As a 10th grader, Royal caught the attention of legendary drummer Art Blakey during Blakey's appearance at Blues Alley in Washington, DC. Blakey invited Royal to live with him in the summer of 1978 at his 45th Street Manhattan apartment and join his band The Jazz Messengers. Royal's association with Blakey was an indoctrination in the New York jazz scene and led to important engagements with the Collective Black Artist's (CBA) Ensemble.
Following engagements with Art Blakey and the Jazz Messengers at the Village Gate, Village Vanguard and a live radio show at Juniors in Philadelphia, Royal returned to Washington in 1978 to attend Howard University where he eventually earned a Master's degree in Jazz Studies. In 1979,at age 17, he recorded his debut album Dream Come True with pianist Geri Allen and Clarence Seay. Royal received honors from the Downbeat Magazine Student Recording Awards, wrote two compositions for two other Downbeat winners and received a grant from the National Endowment for the Arts to study with Slide Hampton in 1982. Royal also received a football and track scholarship to the University of the District of Columbia. Following graduation, Royal taught high school music and played semi-pro football. Royal returned to New York in 1989 after being summoned by the Duke Ellington Orchestra to tour Japan. After leaving the Ellington Orchestra in 2000 Royal headed up a weekly engagement at Birdland in New York called the Art Blakey Jazz Messenger Revue 1 which was the impetus behind It's a Hardbop Life.
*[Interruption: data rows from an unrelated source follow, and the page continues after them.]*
First-principles data

| formula | space group | system | experiment | theory | remark | calculated band gap [eV] |
|---|---|---|---|---|---|---|
| ordered Mg0.25Cd0.5Zn0.25O | Cmmm | - | - | BLYP+D3 | doubtful: so small a gap may close between the k-points | 0.0 |
| (100) Ag2Pt5Mg surface | I4/mmm | 9.8-Å-thick slab | - | HSE06 | - | 0.0 |
| (10-10) LaBaTe2 surface | R-3m | 5.4-Å-thick slab | - | HSE06 | - | 0.0 |
| NiAuSnSb | P3m1 | (11-20) surface, 10.3 Å film | - | HSE06 | - | 0.0 |
| AgPt | - | (10-11) film, film thickness ca. 9 Å, Miller–Bravais indices {20-21} in the hexagonal parent, Cu substitution at the outermost Ag positions | - | HSE06 | - | 0.0 |
| (100) FeKAs surface | P4/nmm | 9.6-Å-thick slab | - | PBEsol | - | 0.0 |
| PbSn3Si2 | I-4m2 | - | - | N12-SX | - | 0.0 |
| (110) ZnPdLa3 surface | C2/m | 10.4-Å-thick slab | - | HSE06 | - | 0.0 |
| Pt5Ag4 | I4/mmm | - | - | HSE06 | - | 0.0 |
| Rh2Ir | - | (001) film, roughly 11 Å in thickness, outermost Ir sites occupied by Pt | - | r²SCAN | - | 0.0 |
| (110) In4Ti5 surface | I4/mmm | 21.4-Å-thick slab | - | HSE06 | - | 0.0 |
| (010) Pt2La3Ge4 surface | C2/m | 4.3-Å-thick slab | - | HSE12s | - | 0.0 |
| (100) In6Mg2Sr surface | Immm | 4.4-Å-thick slab | - | WC | - | 0.0 |
| (101) Mo3VTa2 surface | P4/mmm | 9.0-Å-thick slab | - | r²SCAN | - | 0.0 |
| Sn2AgLa2 | - | (100) film, approximately 8 Å thick, indexed in the ordered unit cell, with Y on the outermost La sites | - | HSE06 | - | 0.0 |
| Ti7ScAs8 | Cm | - | - | PBEsol | - | 0.0 |
| Sn2NbS4Se2 | C2/m | sheet, 2-layer | - | TM | - | 0.0 |
| Sc6Zn7 | R-3m | - | - | HSE06 | - | 0.0 |
| AlZnTi6 | Pm-3 | - | - | PBEsol+DMFT | - | 0.0 |
| cesium pentafluoroaluminate (Cs2AlF5) | P4/mmm | - | - | HSE06 | - | 7.7 |
| (110) Fe5O8 surface | C2/m | 4.8-Å-thick slab | - | HISS | - | 1.7 |
| (100) NiCaSiGe2 surface | I4mm | 8.4-Å-thick slab | - | HSE06 | - | 0.0 |
| Mg6S5Se | C2/m | - | - | PBEsol | - | 2.5 |
| (001) VSiO3 surface | C2/c | 7.4-Å-thick slab | - | HSE06 | not the ground state | 0.3 |
| (100) CuTi2H2 surface | I4/mmm | 7.8-Å-thick slab | - | HSE06 | - | 0.0 |
| w-boron arsenide | - | - | BAs (zincblende, F-43m): band gap = 1.82 eV | WC | - | 1.1 |
| (11-20) NbRbCl6 surface | R-3m | 9.6-Å-thick slab | - | r²SCAN | - | 2.5 |
| SbGaS2Te | Cc | - | - | HSE06 | - | 1.6 |
| In2AuPd | P4/mmm | - | - | BEEF-vdW | - | 0.0 |
| CuTiZr2 | - | (110) film, thickness: approx. 11 Å | - | HSE06 | - | 0.0 |
| AlGaGe | F-43m | - | - | HSE06 | - | 0.0 |
| Cd2SnGeAs4 | I-42m | (100) surface, 14.7 Å film | - | GAM | doubtful: the gap is so narrow that the bands may be crossed or inverted | 0.1 |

Royal has recorded as a sideman on several labels including Sony, Music Masters and Verve and has performed on The Arsenio Hall Show on FOX, the Tony Awards on CBS, the Today Show on NBC, and with the Ellington orchestra on PBS and the BBC and the Universal Pictures release Life starring Eddie Murphy. He also wrote and produced the Pick Up 6 Game Show and two pop songs and music videos, Trust the Love You See and Can't Let Love, for the Canadian group Ariel, which charted in Canada for over 20 weeks on RPM Hot 100 and aired on Much Music and the Video Jukebox Network.
His most definitive work to date, as a trombone soloist, can be heard on It's a Hardbop Life Soundtrack-GCR Music Co., Gregory Charles Royal Dream Come True-GCR Music Co (which is being re-issued on the Celeste label), Five Guys Named Moe Broadway Cast Album-Sony, Duke Ellington Orchestra Only God Can Make a Tree-Music Masters and The Howard University Jazz Ensemble Series- Mark Records.
Most recently, Royal has done important work as Artistic Director of American Youth Symphony in Washington, DC who is the producer of America's Hot Musician, the American Idol-like television program for instrumental musicians 2 which aired on Lifetime Real Women and has released a first season winner's recording with Canadian Idol finalist Sarah Loverock in October, 2009.
The release entitled The Dreamer, which was written by Royal, was certified Gold by the Canadian Recording Industry Association CRIA on November 4, 2009.
America's Hot Musician aired on Lifetime Real Women in July 2008 with Royal, National Symphony Orchestra Principal Second Violinist, Marissa Regni and nu-metal bassist, Talena Atfield as judges, hosted by comedian Vic Christian.
Royal appeared Off-Broadway in March 2012 in a new production he authored entitled God Doesn't Mean You Get To Live Forever as a Sunday evening engagement and previously appeared in 2011 in It's a Hardbop Life at the Producers Club in New York City in a Thursday night engagement with Marvel Comics Spider Woman Jolynn Carpenter.
In December 2012, Royal appeared in a re-mounting of God Doesn't Mean You Get To Live Forever at the Baruch Performing Arts Center in New York with American Idol and Rent star Frenchie Davis and legendary pastor Dr.James A. Forbes Jr..
Gregory Charles Royal has had feature articles in several publications including the Washington Post (October 6, 1991) and Los Angeles Times (February 11, 1997) is listed in the Biographical Encyclopedia of Jazz (Leonard Feather, Oxford University Press 1999) and is chronicled in the book Art Blakey: Jazz Messenger (Leslie Gourse Schirmer Books, New York 2002).
Sarah Palin lawsuit:
Royal is one of the plaintiffs in a lawsuit alleging that Alaska Governor Sarah Palin failed to issue a proclamation, as required by Alaska law,honoring Juneteenth in 2007. Royal claims victory in the lawsuit even though it was dismissed on December 28, 2009 for lack of jurisdiction because Palin did in fact issue the proclamation before the dismissal. The court noted in its ruling that that the suit could continue as a state law claim.